» **TASK TO COMPLETE**: Please give an exact transcription of the lines below, from the one that contains "Ga 5.316 1.112 13.214" to the very last, with no other lines.

[[ DATASET RECORDS open ]]

Relaxed structures: GaAlSeS

One point defect at a time was put into GaAlSeS: Ga-on-Al antisite; S vacancy; Ga vacancy. The perfect cell has 32 atoms. Its lattice was held, and the atoms relaxed.

GaAlSeS (P-3m1), relaxed in r2SCAN+D3(BJ) (our DFT code):
{"group": "P-3m1", "cell": {"a": 3.659, "c": 15.982}, "sites": [["Al", "2d", "1/3", "2/3", 0.3205], ["Ga", "2d", "1/3", "2/3", 0.1648], ["S", "2d", "1/3", "2/3", 0.9002], ["Se", "2d", "1/3", "2/3", 0.606]]}

GaAlSeS (P-3m1), relaxed in rVV10 (our DFT code):
{"group": "P-3m1", "cell": {"a": 3.729, "c": 15.957}, "sites": [["Al", "2d", "1/3", "2/3", 0.3214], ["Ga", "2d", "1/3", "2/3", 0.1636], ["S", "2d", "1/3", "2/3", 0.9027], ["Se", "2d", "1/3", "2/3", 0.6041]]}

GaAlSeS (P-3m1), relaxed in LDA (CP2K):
{"group": "P-3m1", "cell": {"a": 3.619, "c": 15.714}, "sites": [["Al", "2d", "1/3", "2/3", 0.3195], ["Ga", "2d", "1/3", "2/3", 0.1626], ["S", "2d", "1/3", "2/3", 0.9045], ["Se", "2d", "1/3", "2/3", 0.6045]]}

A neutral Ga-on-Al antisite in GaAlSeS (P-3m1), 32-atom cell, relaxed in r2SCAN+D3(BJ) (our DFT code):
{"group": "P3m1", "cell": {"a": 7.318, "c": 15.982}, "sites": [["Al", "1c", "2/3", "1/3", 0.6794], ["Al", "3d", 0.0012, 0.5006, 0.3223], ["Al", "3d", 0.1666, 0.3331, 0.6794], ["Ga", "1a", 0, 0, 0.1602], ["Ga", "1a", 0, 0, 0.3131], ["Ga", "1c", "2/3", "1/3", 0.8352], ["Ga", "3d", 0.1666, 0.3333, 0.8352], ["Ga", "3d", 0.501, 0.0019, 0.1666], ["S", "1a", 0, 0, 0.9003], ["S", "1c", "2/3", "1/3", 0.1001], ["S", "3d", 0, 0.5, 0.9002], ["S", "3d", 0.1676, 0.3352, 0.1004], ["Se", "1a", 0, 0, 0.6059], ["Se", "1c", "2/3", "1/3", 0.3946], ["Se", "3d", 0.0001, 0.5, 0.6061], ["Se", "3d", 0.1652, 0.3304, 0.3936]]}

A neutral Ga-on-Al antisite in GaAlSeS (P-3m1), 32-atom cell, relaxed in rVV10 (our DFT code):
{"group": "P3m1", "cell": {"a": 7.459, "c": 15.957}, "sites": [["Al", "1c", "2/3", "1/3", 0.6786], ["Al", "3d", 0.0019, 0.5009, 0.3236], ["Al", "3d", 0.1665, 0.333, 0.6786], ["Ga", "1a", 0, 0, 0.1569], ["Ga", "1a", 0, 0, 0.3129], ["Ga", "1c", "2/3", "1/3", 0.8363], ["Ga", "3d", 0.1666, 0.3333, 0.8363], ["Ga", "3d", 0.501, 0.002, 0.1658], ["S", "1a", 0, 0, 0.9029], ["S", "1c", "2/3", "1/3", 0.0978], ["S", "3d", 0, 0.5, 0.9028], ["S", "3d", 0.168, 0.336, 0.0975], ["Se", "1a", 0, 0, 0.6039], ["Se", "1c", "2/3", "1/3", 0.3963], ["Se", "3d", 0.0001, 0.5, 0.6043], ["Se", "3d", 0.1656, 0.3312, 0.396]]}

A neutral Ga-on-Al antisite in GaAlSeS (P-3m1), 32-atom cell, relaxed in LDA (CP2K):
{"group": "P3m1", "cell": {"a": 7.238, "c": 15.714}, "sites": [["Al", "1c", "2/3", "1/3", 0.6805], ["Al", "3d", 0.0011, 0.5005, 0.3211], ["Al", "3d", 0.1665, 0.3331, 0.6804], ["Ga", "1a", 0, 0, 0.1586], ["Ga", "1a", 0, 0, 0.3126], ["Ga", "1c", "2/3", "1/3", 0.8374], ["Ga", "3d", 0.1667, 0.3333, 0.8374], ["Ga", "3d", 0.5009, 0.0019, 0.1643], ["S", "1a", 0, 0, 0.9046], ["S", "1c", "2/3", "1/3", 0.0958], ["S", "3d", 0, 0.5, 0.9045], ["S", "3d", 0.1677, 0.3353, 0.0961], ["Se", "1a", 0, 0, 0.6044], ["Se", "1c", "2/3", "1/3", 0.396], ["Se", "3d", 0.0001, 0.5, 0.6046], ["Se", "3d", 0.1653, 0.3307, 0.395]]}

A neutral S vacancy in GaAlSeS (P-3m1), 32-atom cell, relaxed in r2SCAN+D3(BJ) (our DFT code) (doubtful: the cell, or its vacuum, may be too small for this result):
{"group": "P3m1", "cell": {"a": 7.318, "c": 15.982}, "sites": [["Al", "1a", 0, 0, 0.3221], ["Al", "1c", "2/3", "1/3", 0.68], ["Al", "3d", 0.0005, 0.5002, 0.3212], ["Al", "3d", 0.1675, 0.335, 0.6779], ["Ga", "1a", 0, 0, 0.1665], ["Ga", "1c", "2/3", "1/3", 0.8362], ["Ga", "3d", 0.0006, 0.5003, 0.1655], ["Ga", "3d", 0.2079, 0.4157, 0.8257], ["S", "1c", "2/3", "1/3", 0.1009], ["S", "3d", 0.1661, 0.3321, 0.1005], ["S", "3d", 0.5028, 0.0056, 0.9062], ["Se", "1a", 0, 0, 0.6061], ["Se", "1c", "2/3", "1/3", 0.3942], ["Se", "3d", 0.1668, 0.3337, 0.395], ["Se", "3d", 0.5014, 0.0028, 0.6051]]}

A neutral S vacancy in GaAlSeS (P-3m1), 32-atom cell, relaxed in rVV10 (our DFT code) (doubtful: the cell, or its vacuum, may be too small for this result):
{"group": "P3m1", "cell": {"a": 7.459, "c": 15.957}, "sites": [["Al", "1a", 0, 0, 0.3227], ["Al", "1c", "2/3", "1/3", 0.6796], ["Al", "3d", 0.0006, 0.5003, 0.3217], ["Al", "3d", 0.1682, 0.3365, 0.6775], ["Ga", "1a", 0, 0, 0.1651], ["Ga", "1c", "2/3", "1/3", 0.8378], ["Ga", "3d", 0.0008, 0.5004, 0.164], ["Ga", "3d", 0.2053, 0.4106, 0.8278], ["S", "1c", "2/3", "1/3", 0.0982], ["S", "3d", 0.1659, 0.3318, 0.0975], ["S", "3d", 0.5025, 0.005, 0.9092], ["Se", "1a", 0, 0, 0.6053], ["Se", "1c", "2/3", "1/3", 0.3957], ["Se", "3d", 0.1668, 0.3337, 0.3966], ["Se", "3d", 0.5016, 0.0033, 0.6034]]}

A neutral S vacancy in GaAlSeS (P-3m1), 32-atom cell, relaxed in LDA (CP2K) (doubtful: the cell, or its vacuum, may be too small for this result):
{"group": "P3m1", "cell": {"a": 7.238, "c": 15.714}, "sites": [["Al", "1a", 0, 0, 0.3212], ["Al", "1c", "2/3", "1/3", 0.6812], ["Al", "3d", 0.0003, 0.5002, 0.3203], ["Al", "3d", 0.1678, 0.3357, 0.6789], ["Ga", "1a", 0, 0, 0.1646], ["Ga", "1c", "2/3", "1/3", 0.8384], ["Ga", "3d", 0.0005, 0.5002, 0.1634], ["Ga", "3d", 0.2055, 0.4111, 0.8286], ["S", "1c", "2/3", "1/3", 0.0965], ["S", "3d", 0.166, 0.3321, 0.0965], ["S", "3d", 0.5025, 0.005, 0.9104], ["Se", "1a", 0, 0, 0.6048], ["Se", "1c", "2/3", "1/3", 0.396], ["Se", "3d", 0.1669, 0.3338, 0.3966], ["Se", "3d", 0.5016, 0.0031, 0.6036]]}

A neutral Ga vacancy in GaAlSeS (P-3m1), 32-atom cell, spin-polarized, relaxed in r2SCAN+D3(BJ) (our DFT code):
31
Lattice="7.318 0 0 -3.659 6.3376 0 0 0 15.9816" pbc="T T T"
S 1.829 1.054 1.493
S 5.482 1.051 1.504
S -0.001 4.229 1.504
S 3.664 4.22 1.489
Ga 0 2.11 2.533
Ga 3.655 2.112 2.545
Ga -1.833 5.282 2.545
Ga 1.837 5.275 2.539
Al 0.016 2.101 5.027
Al 3.665 2.104 5.045
Al -1.821 5.277 5.045
Al 1.85 5.267 5.032
Se 5.505 1.045 6.194
Se 1.836 1.05 6.218
Se 0.015 4.213 6.195
Se 3.673 4.215 6.212
Se 3.966 1.984 9.531
Se -1.571 5.076 9.538
Se 1.978 5.189 9.577
Al 3.864 4.099 10.581
Al 5.649 0.958 10.793
Se 0.715 1.693 10.817
Al 0.16 4.125 10.793
Ga 3.449 4.339 13.052
Ga 5.217 1.093 13.231
Al 1.351 1.326 13.25
Ga -0.173 4.431 13.231
S 3.3 2.2 14.074
S -2.091 5.538 14.074
S -0.375 2.322 14.349
S 1.693 5.354 14.318

A neutral Ga vacancy in GaAlSeS (P-3m1), 32-atom cell, spin-polarized, relaxed in rVV10 (our DFT code):
31
Lattice="7.4586 0 0 -3.7293 6.4594 0 0 0 15.9571" pbc="T T T"
S 3.738 4.299 1.45
S 1.868 1.073 1.457
S 5.591 1.069 1.468
S 0.004 4.309 1.467
Ga 0.003 2.15 2.517
Ga 3.73 2.151 2.529
Ga -1.864 5.381 2.528
Ga 1.876 5.374 2.524
Al 0.018 2.142 5.043
Al 1.888 5.367 5.048
Al 3.739 2.143 5.061
Al -1.852 5.376 5.06
Se 1.874 1.069 6.247
Se 5.613 1.064 6.226
Se 0.018 4.293 6.229
Se 3.748 4.294 6.241
Se 3.997 2 9.507
Se -1.606 5.225 9.516
Se 2.009 5.292 9.534
Al 3.948 4.171 10.506
Al 5.753 0.994 10.742
Al 0.145 4.199 10.742
Se 0.723 1.729 10.76
Ga 3.518 4.419 13.019
Ga 5.316 1.112 13.214
Ga -0.176 4.516 13.214
Al 1.386 1.344 13.263
S 3.357 2.24 14.083
S -2.133 5.649 14.082
S 1.727 5.455 14.321
S -0.368 2.357 14.357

[[ DATASET RECORDS closed ]]

» **EXERCISE SOLUTION**:
Ga 5.316 1.112 13.214
Ga -0.176 4.516 13.214
Al 1.386 1.344 13.263
S 3.357 2.24 14.083
S -2.133 5.649 14.082
S 1.727 5.455 14.321
S -0.368 2.357 14.357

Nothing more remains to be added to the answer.